The relationship that you want isn’t the relationship that this person wants. How do I know? Well, it’s pretty simple. I’ve never met someone who’s in a happy, committed relationship who has mentioned that their partner begged them to have sex with them, they gave in, and they lived happily ever after. Again, that’s me… But, based on the many stories I have heard, it’s nonexistent.
And the reasons for having the sex to “preserve the relationship” are always baffling to me. I’ve heard people say that if they loved them that they would do it. It would help the relationship grow and become stronger. They’re so ready to share this moment that they don’t want to wait. The list goes on, and the excuses can become crazier and crazier. Whatever the reason, it’s not a good idea to say yes to give that person satisfaction.
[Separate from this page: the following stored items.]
A fitted model's guesses for materials that may not exist.

With ML-HSE06, we obtain for AgAlSiO4 (space group R3c, rhombohedral) an electronic dielectric constant of 2.4.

a crystalline zinc/a-HfSiO4 stack, interfacial oxygen 7 nm⁻² was studied in ML-r2SCAN (remark: a learned potential made the glass; this method failed a lab check), where its effective work function equals 4.71 eV.
Within ML-r2SCAN, a Cd3V/a-ZrO2 stack (remark: a learned potential made the glass; this method failed a lab check) is found to have an effective work function of 3.87 eV.
Within ML-r2SCAN, a NbHf/a-Al2O3 stack (remark: a learned potential made the glass; this method failed a lab check) is found to have an effective work function of 3.73 eV.
Within ML-r2SCAN, a crystalline Nb3Ir/a-Al2O3 stack (remark: a learned potential made the glass; this method failed a lab check) is found to have an effective work function of 4.14 eV.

- Ba4Y2Cu5PdO14 (Fmmm, #69): ML-r2SCAN lead of parallel spins over the best other order -45 meV per magnetic atom
- Mo2O(NbO4) (I41/amd, #141): ML-r2SCAN lead of parallel spins over the best other order -38 meV per magnetic atom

You may think that you HAVE to put out now. You were hesitant when they said it, so now they’re adding distance in the relationship. You don’t want to lose them (for some reason). So, you decide that doing this one little thing will make them stay, right? NO. I don’t think I’ve ever heard of it. If you have, please let me know in the comments. But, I’ll say it: sleeping with them will NOT make them stay.
Doing the deed makes them leave
In fact, it does the complete opposite. You give in to their demands and have sex with them. Guess what? They got what they wanted out of you, and now they can move on to the next person or next thing that they desire. But you may be thinking that this is the start of the relationship’s new level. It isn’t. It’s the game over screen popping up.
It may sound harsh, but it’s the truth! Whenever a guy, a girl, whoever is pressing you to do something that you’re not comfortable doing in a relationship, that’s already a red flag! Being intimate with someone should be a decision that is accepted and agreed upon by both parties. I don’t think this decision is one where compromise can be made.
You know why? Because, when you compromise your decisions to prioritize your partner’s, then that’s putting you at a deficit. And what happens if it blows up in your face? You may feel even more guilt because you decided to go against what you stand for, and now it’s come back to bite you in the butt. You need to know that standing up for what feels right to you and NOT the other person is totally okay.
Now, if they have a problem with that… then that is something that needs to be investigated. And that leads me into the next point to be made.
Your decision should be respected, not challenged
When it comes to you saying that you don’t feel comfortable, you’re not ready, you just want to say no, that should be seen as a full stop. It’s not like you’re stating a position in a debate and are trying to be convinced that your stance is wrong. If it feels like that… then that’s not good! Imagine someone telling someone else that they’re allergic to peanuts, so they can’t have their PB and J. Then, the person they’re talking to responds by saying that they don’t actually have that allergy and they should share the PB and J with them to make them feel better.
If you heard that conversation, I know that you would think that the person recommending death for that individual is insane. Well, it’s pretty much the same thing. Trying to convince someone that saying no to something they want a yes for is bad is freaking WILD. That’s some crazy manipulation to me. Read these words and comprehend them: IT’S OKAY TO SAY NO. And if you are ever in this position, I want you to ask this VERY important question: Why is it so important that they receive a yes when I’m saying no?
I mean, think about it. Why is me saying no not a full stop to this conversation? What is going on in this person’s mind that’s making them continue to pursue the idea that I might eventually say yes? These are questions that you may want to think about, because they’re not pushing for no reason. There usually is a reason, and that reason is one that they don’t want you to know: they just want to do it.
Honestly. I’ve seen many people, specifically women, fall for a guy who gave them a good couple of months. They felt heard, noticed, loved, and then they decided to challenge their own beliefs and have sex with them early. Most of the time, it’s because the guy asked. But, when they receive a no, they start to act like a child who has had their candy taken away. They get pouty, sad, and start to add distance between them and their partner.
Not wanting to lose what has been an amazing two to three months, they give in. And then… ghosted. No response. The person just bounces and is never heard from again. Please don’t fall for this. When a person is willing to lose a relationship because you’re not giving it up when they want, they’re making it seem as if you’re ruining the relationship when it’s them. Trust me!
Those who care will accept a no
When you’re saying no to having sex and they’re not accepting that, this is showing that they do not care about your boundaries. At all. When someone cares about you, your well being, just you as a person, that no WILL be a full stop, end of conversation. And that conversation will be able to be talked about whenever the person is ready. Then, the relationship continues. I know, crazy. But, some people may not understand that there are people out there who understand that you have a right to not want to have sex.
Sometimes it’s because you’re really young, you don’t have anyone to teach you, or you have the belief that everyone is a good person who always has good intentions. Whatever the reason may be, you do need to understand that there are some people who will invest their time, effort, and money to just check a box. Is that right? Absolutely not. But do people do it all the time? All the time.
So, this needs to be taught so people don’t feel guilty because they fell for a trap that has been set many times. If only they knew the signs that this trap was there, then they wouldn’t be in the situation that they’re in right now. Whether or not you agree with what I’m saying is up to you. Whether you decide to follow my advice is also up to you. But, I will say that the signs are usually always there.